POTENTIAL DRAWBACKS OF THIS WORKAROUND (NEEDS INVESTIGATION):
It is not certain if such approach is correct in every case. What if the pack_all
has its own OpenMP parallel region in which pack_func
is accessed? Should a change to the pack_func
pointer made in this function before entering the parallel region be propagated to all of the other threads? What if the pack_func
is listed in PRIVATE
or SHARED
clauses? Will it be handled with necessary care?
Note that TeaLeaf_ref is an MPI application. We've been testing it with OpenMPI version 4.0.5. The affected code is executed when there are more than two MPI processes started, e.g. by invoking OMP_NUM_THREADS=2 mpirun -np 3 ./tea_leaf
.
We were testing TeaLeaf_ref from the feature/armcompiler
branch (see https://github.com/UK-MAC/TeaLeaf_ref/tree/feature/armcompiler). Both AArch64 and x86_64 tests were built from this branch.
I've found some time to look into this. The following line in the pack_kernel.f90
file causes problem:
PROCEDURE(pack_or_unpack), POINTER :: pack_func => NULL()
As I mentioned in my previous comments, after introduction of the commits I've listed above, a static global variable is created for the pack_func
variable. This is clearly not safe for multi-threaded OpenMP programs and it results in a race condition.

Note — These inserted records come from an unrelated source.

Simulation summary

| formula | symmetry | functional | remark | elastic Debye temperature [K] | measured |
|---|---|---|---|---|---|
| InAs | Immm | r²SCAN | - | 254.6 | InAs (F-43m): Debye temperature = 249 K (bulk value) |
| InBPAs | R3m | PBE+D3(BJ) | - | 374.9 | - |
| Li$_{2}$TaAsO$_{6}$ | R3 | GGA-PBE | - | 654.7 | - |
| CuCNSe | R3m | GGA-PBEsol | - | 253.3 | - |
| LiCr$_{3}$O$_{8}$ | Pnnm | GGA-PBEsol | not the ground state | 510.8 | - |
| Li$_{6}$SbBi | R$\bar{3}$m | GGA-PBEsol | - | 305.3 | - |
| In$_{2}$AlSbAs$_{2}$ | Cm | PET-OMAD-S (machine-learned potential) | - | 240.0 | - |
| In$_{3}$SbP$_{2}$ | Cc | MACE-MPA-0+D3(BJ) (machine-learned potential) | - | 230.6 | - |
| ZrAlPb$_{2}$ | Pmma | PET-OMat-S (machine-learned potential) | - | 123.6 | - |
| In$_{2}$Ga$_{3}$As$_{5}$ | C2 | SevenNet-l3i5 (machine-learned potential) | - | 254.4 | - |
| WN | P63mc | GGA-PBE | - | 333.5 | - |
| TaN | P-6m2 | PET-OMat-S (machine-learned potential) | - | 570.3 | - |
| InGaPSb | Pmm2 | PBE+D3(BJ) | - | 263.6 | - |
| Sr$_{2}$SnPbO$_{6}$ | P4mm | SevenNet-0 (machine-learned potential) | - | 381.6 | - |
| ScAlO3 | Pm-3m | rigid-ion Morse (force field) | - | 805.3 | - |
| SnCuPF | P4/mmm | GGA-PBE | - | 324.0 | - |
| CuAu-ordered InGaP$_{2}$ | - | GGA-PBEsol | - | 350.5 | - |
| zinc-blende CdTe | - | PET-MAD-S 1.6 (machine-learned potential) | - | 130.9 | Debye temperature = 164 K (from elastic constants) |
| Ba2FeSnO6 | Fm-3m | PET-OMat-S (machine-learned potential) | - | 425.8 | - |
| Zn2SeTe | Pmmm | GGA-PBE | - | 271.3 | - |
| Na$_{2}$HCl | R$\bar{3}$m | GGA-PBE | - | 325.5 | - |
| ZrHfN$_{2}$ | P4/mmm | GGA-PBEsol | - | 576.0 | - |
| hcp Ti | - | MEAM (force field) | - | 387.8 | Debye temperature = 420 K (low-temperature value) |
| Si$_{2}$CO$_{6}$ | C2 | GGA-PBEsol | - | 697.7 | - |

compound  symmetry  method  average volume per atom [Å3/atom]
Mn3Co3Pt2  P-4m2  PET-OMat-S (machine-learned potential)  12.7
GaAl2NP2  P3m1, No. 156  vdW-DF-C09  17.3
L10 MnGa  P4/mmm  CHGNet 0.3.0 (machine-learned potential)  13.7
ordered W0.5Mo0.5S2  P-6m2, No. 187  PET-OMat-S+D3(BJ) (machine-learned potential)  17.6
LAK on r²SCAN geometries gives a Zn atom (bonded to 4 O; 3.55 Å from the defect) at an O vacancy (charge +2; the missing O was bonded to 3 In; nearest metals In at 2.1 Å, In at 2.2 Å, In at 2.6 Å, In at 2.7 Å and Zn at 3.6 Å) in amorphous phase of In-Ga-Zn-O with 3:1:2 cation stoichiometry (remark: such values missed their lab check; a learned potential made the glass) a QCC C_Q for Zn-67 of 24.9 MHz.
HSE06 on r²SCAN geometries predicts that a Zn atom (bonded to 4 O; to 3 O without the defect; 3.47 Å from the defect) at an O vacancy holding one H (charge -1; as H on metal; the missing O was bonded to 1 In, 1 Ga and 2 Zn; nearest metals Zn at 1.9 Å, Zn at 2.1 Å, In at 2.7 Å, Ga at 2.7 Å and Zn at 3.1 Å) in InGaZnO4 (amorphous) (remark: such values missed their lab check; a learned potential made the glass; metals trap two of the electrons, and in HSE06 such forms are almost never as stable as charge +1) has a QCC C_Q for Zn-67 of 7.8 MHz.
r²SCAN with semicore states gives a Zn atom (bonded to 4 O at 1.93 to 2.03 Å) in amorphous In-Ga-Zn oxide (In:Ga:Zn = 5:1:6) (defect-free, quenched sample 1) (remark: such values missed their lab check; a learned potential made the glass) a QCC C_Q for Zn-67 of -14.1 MHz.
r2SCAN gives a Zn atom (bonded to 4 O; 3.98 Å from the defect) at an O vacancy holding one H (charge +1; as H on metal; the missing O was bonded to 1 In, 1 Ga and 2 Zn; nearest metals Zn at 2.0 Å, Zn at 2.0 Å, In at 2.2 Å, Ga at 2.5 Å and Zn at 3.4 Å) in amorphous phase of In-Ga-Zn-O with 1:1:2 cation stoichiometry (remark: such values missed their lab check; a learned potential made the glass) a QCC C_Q for Zn-67 of 24.2 MHz and a quadrupolar asymmetry parameter ηQ of 0.56.
LAK on r²SCAN geometries gives a Zn atom (bonded to 4 O at 1.94 to 2.07 Å) in amorphous In-Zn-O with In:Zn = 1:2 (defect-free, quenched sample 1) (remark: such values missed their lab check; a learned potential made the glass) a QCC C_Q for Zn-67 of 20.6 MHz.
HSE06 on r²SCAN geometries predicts that a Zn atom (bonded to 5 O; to 4 O without the defect; 2.43 Å from the defect) at interstitial H (charge +1; as a hydroxyl; nearest metals Zn at 2.3 Å, Zn at 2.4 Å, Zn at 2.4 Å, Zn at 2.6 Å and Zn at 2.7 Å) in amorphous phase of In-Ga-Zn-O with 1:1:4 cation stoichiometry (remark: such values missed their lab check; a learned potential made the glass; includes a lasting rearrangement of the glass) has a QCC C_Q for Zn-67 of -13.0 MHz.
LAK on r²SCAN geometries predicts that a Zn atom (bonded to 4 O; 3.66 Å from the defect) at an O vacancy (charge +2; the missing O was bonded to 2 Ga and 1 Zn; nearest metals Zn at 2.7 Å, Ga at 2.7 Å, Ga at 3.1 Å, Zn at 3.7 Å and Ga at 3.8 Å) in amorphous Ga-Zn-O with Ga:Zn = 1:1 (remark: such values missed their lab check; a learned potential made the glass) has a QCC C_Q for Zn-67 of -12.4 MHz.
r2SCAN predicts that a Zn atom (bonded to 4 O; 2.33 Å from the defect) at interstitial H (charge +1; as a hydroxyl; nearest metals Zn at 2.3 Å, Ga at 2.4 Å, Ga at 2.8 Å, Zn at 3.0 Å and Zn at 3.1 Å) in amorphous Ga-Zn oxide (Ga:Zn = 1:2) (remark: such values missed their lab check; a learned potential made the glass; includes a lasting rearrangement of the glass) has a QCC C_Q for Zn-67 of 22.5 MHz and a quadrupolar asymmetry parameter ηQ of 0.53.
Computed values

formula & space group & system & functional & volume [Å³ per atom] & expt. \\
\hline
W3MoS3Se5 & P3m1 & under 4.5 GPa pressure & r²SCAN+rVV10 & 18.3 & - \\
CaLaAuIn & F-43m & - & AM05 & 26.5 & - \\
CdIn4P4Se & R3m & - & PBE0+SOC & 26.2 & - \\
VRuCoSi3 & R3m & ε_biax = +1% in the (0001) plane & N12 & 13.9 & - \\
CdCN2 & C2/m & - & MS0 & 13.5 & CdCN2 (R-3m): volume 13.10 Å³/atom (diffraction) \\
CrAl2Ga2 & Fmmm & - & r²SCAN & 17.8 & - \\
Ga3AlP4 & P-4m2 & ε_biax = -1.5% in the (001) plane & GGA-PBEsol & 19.8 & - \\
ReIr5 & Cmmm & +1.5% biaxial strain in the (001) plane & r²SCAN & 14.5 & - \\
Cd3HgS4 & P-43m & - & HSE & 25.7 & - \\
B4P2AsSb & R3m & under 6 GPa pressure & GFN1-xTB (tight binding) & 12.9 & - \\
MgCuAl & Imma & at 20 GPa & r²SCAN+D3(BJ)-ATM & 13.2 & - \\
Mg3Y6Cu2Ni & Cmmm & +0.5% biaxial strain in the (010) plane & GGA-PBEsol & 23.4 & - \\
In3ScAl2Sb6 & Pmm2 & - & r²SCAN & 33.3 & - \\
BaIn2Ga2 & I4/mmm & under 2 GPa pressure & HSEsol+SOC & 24.1 & - \\
VCu & Pmma & - & vdW-DF & 13.1 & - \\
AgScTe2 & P-4m2 & - & PET-OMAD-S (machine-learned potential) & 32.7 & - \\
{"compound": "Pb2 S1 Se1", "space_group": "Pmmm", "system": "Cl substitutional on Se (site 2 of 2), 1 in 6", "method": "PBEsol", "substitutional energy [eV]": -0.3}
{"compound": "TiCu2Al", "space_group": "Fm-3m", "system": "Pt substituting for Al, 1 in 8", "method": "TM", "DOS near EF (about ±0.4 eV) [states/eV per atom]": 0.402}
{"compound": "tantalum phosphide (TaP)", "space_group": "I4₁md", "system": "(100) slab, 5.0 Å film", "method": "HSE06", "remark": "doubtful: it includes the strain energy of another functional's geometry", "surface energy per unit area [J/m²]": 3.1}
{"compound": "Hg1 In2 Se2 Te2", "space_group": "C2", "system": "Zn substitutional on In (site 1 of 2), 1 in 10", "method": "PBEsol", "substitutional energy [eV]": 0.6}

One way to avoid creation of a static variable is to rewrite this code as such:
PROCEDURE(pack_or_unpack), POINTER :: pack_func
NULLIFY(pack_func)
Other way is to make one of the changes introduced by those listed commits ineffective for OpenMP compilation mode, namely:
--- a/tools/flang1/flang1exe/semant.c
+++ b/tools/flang1/flang1exe/semant.c
@@ -11357,10 +11357,15 @@ proc_dcl_init:
sptr = refsym(sptr, OC_OTHER);
SST_SYMP(RHS(3), sptr);
SST_IDP(RHS(3), S_IDENT);
- sem.dinit_data = TRUE;
- (void)mkvarref(RHS(3), ITEM_END);
- sem.dinit_data = FALSE;
- inited = TRUE;
+ if (flg.smp) {
+ sem.dinit_data = FALSE;
+ inited = FALSE;
+ } else {
+ sem.dinit_data = TRUE;
+ (void)mkvarref(RHS(3), ITEM_END);
+ sem.dinit_data = FALSE;
+ inited = TRUE;
+ }
proc_dcl_shared:
sptr = SST_SYMG(RHS(1));
Note that this fix isn't perfect, but it seems to be good enough.